D. Bonifazi, S. Mohnani, A. Llanes-Pallas,
Chem. – Eur. J. 2009, 15, 7004-7025
Through the illustration of key examples that have recently appeared in the literature, the intention of this review is to provide a perspective of current advances on the molecular recognition at the interfaces aimed at the engineering of multifunctional organic-based materials. The great interest in such systems has been motivated by the need to fabricate smaller and smaller components in order to improve, for example, the information storage capabilities of classical silicon-based devices. Although great progress has been achieved on the exploitation of “top-down” approaches, strong hope is now put on the development of hybrid devices in which the elementary components are replaced with single organic molecules. Nevertheless, the drive towards such devices is restricted by both their stability and difficulties to precisely control and manipulate the structural organisation at the molecular level. To overcome these restrictions, the use of nanotemplated surfaces featuring porous domains in which responsive functional molecules can be precisely accommodated at the single-molecule level is one of the most promising approaches. In the first part of this manuscript, we therefore illustrate the main engineering strategies [1) through non-covalent interactions, 2) surface-confined covalent reactions and 3) assembly of pre-organised cavities such as synthetic macrocycles] currently in use to create two-dimensional (2D) patterned surfaces displaying porous structures at the nanoscale level.
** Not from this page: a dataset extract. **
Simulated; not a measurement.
{"formula": "Li2Pd3B", "space_group": "P4_332", "property": "relaxed structure and ground state", "method": {"name": "optB88-vdW", "program": "VASP 6.6.1", "in_general": "The crystal is relaxed with density functional theory in VASP, a plane-wave PAW code, using optB88-vdW, a nonlocal van der Waals functional, with spin. DFT starts from a learned potential's guess (PET-MAD or PET-OMat) where that lies near the starting structure, and from the starting structure too where the guess goes far. A few collinear magnetic orders are tried wherever a moment survives, and the relaxation keeps the starting symmetry unless such an order lowers it. All this is at 0 K, for perfectly ordered crystals, without zero-point energy, spin–orbit coupling or a Hubbard U. VASP gives the energies, forces and stresses, and our own optimiser moves the atoms and the cell, with the stress corrected for the finite cutoff."}, "values": {"volume_Å3_per_atom": 13.18, "density_g_per_cm3": 7.22, "formation_energy_eV_per_atom": -0.464, "band_gap_eV": 0.0, "magnetic_order": "none"}, "structure": {"cell": {"a": 6.814}, "sites": [["Li", "8c", 0.4459, 0.4459, 0.4459], ["Pd", "12d", 0.125, 0.6938, 0.5562], ["B", "4a", 0.125, 0.125, 0.125]], "relaxed_in": "optB88-vdW", "starting_structure": "a measured one from the Crystallography Open Database", "before_relaxation": {"space_group": "P4_332", "cell": {"a": 6.753}, "sites": [["Li", "8c", 0.4428, 0.4428, 0.4428], ["Pd", "12d", 0.125, 0.6958, 0.5542], ["B", "4a", 0.125, 0.125, 0.125]]}}, "measured": ["Measured at an unlisted temperature: a = 6.753 Å (Eibenstein and Jung, Journal of Solid State Chemistry, 1997; COD 1511224). The relaxed volume is 2.7% larger. In the measured cell, the relaxed fractional coordinates put every atom within 0.04 Å of its measured place."], "notes_on_the_results": {"notes": ["Relaxed Li₂Pd₃B: space group P4_332, 24 atoms in the primitive cell, 13.18 Å³ per atom, 7.22 g/cm³", "Neighbours: Li has 3 Li at 2.60 Å and 9 Pd (3 at 2.74 and 6 at 2.86 Å). Pd has 2 B at 2.16 Å (151° apart), 6 Li (2 at 2.74 and 4 at 2.86 Å) and 6 Pd (4 at 2.80 and 2 at 3.02 Å). B has 6 Pd at 2.16 Å.", "Formation energy: −0.464 eV per atom, from bcc Li (space group Im-3m), fcc Pd (space group Fm-3m, ferromagnetic in optB88-vdW, unlike the real metal) and α-rhombohedral B (space group R-3m).", "Magnetism: no moments. No lower state came from starting with parallel spins.", "Band gap (optB88-vdW): none, so it is a metal. The density of states at the Fermi level, averaged over about 0.1 eV, is 0.40 per eV per atom."]}, "run_times": {"this_calculation": ["VASP, optB88-vdW single point, 4 runs (24 atoms): from 47 s (5×5×5 k-mesh, light settings) to 97 s (5×5×5 k-mesh, spin-polarised, light settings) on 32 vCPUs, summing to 4.8 min.", "The learned potential PET-OMat, finite-difference Hessian to precondition DFT's relaxation (24 atoms): 9 s on 4 vCPUs (AMD EPYC).", "VASP, optB88-vdW relaxation (24 atoms, 54 k-points, 3 steps): 3.5 min on 32 vCPUs (AMD EPYC).", "VASP, optB88-vdW single point with band energies (24 atoms, 128 k-points, bands at 36 k-points): 2.7 min on 32 vCPUs (Intel Xeon).", "Together these used 5.9 vCPU-hours."]}}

Such networks, featuring periodic hollow domains (controllable both in shape and size), are of particular significance as their cavities can be used as receptors for the recognition of remotely controllable functional molecules. In the second part, the confinement of molecular guests within the cavities is discussed, emphasising the selectivity and dynamics of key assemblies, with a particular focus on the biomolecular recognition and post-assembly covalent functionalisation, which could provide the opportunity to fabricate devices currently beyond our reach on an unprecedented precision and efficiency. All the examples will be discussed in terms of structural organisation as studied by scanning tunnelling microscopy (STM) techniques.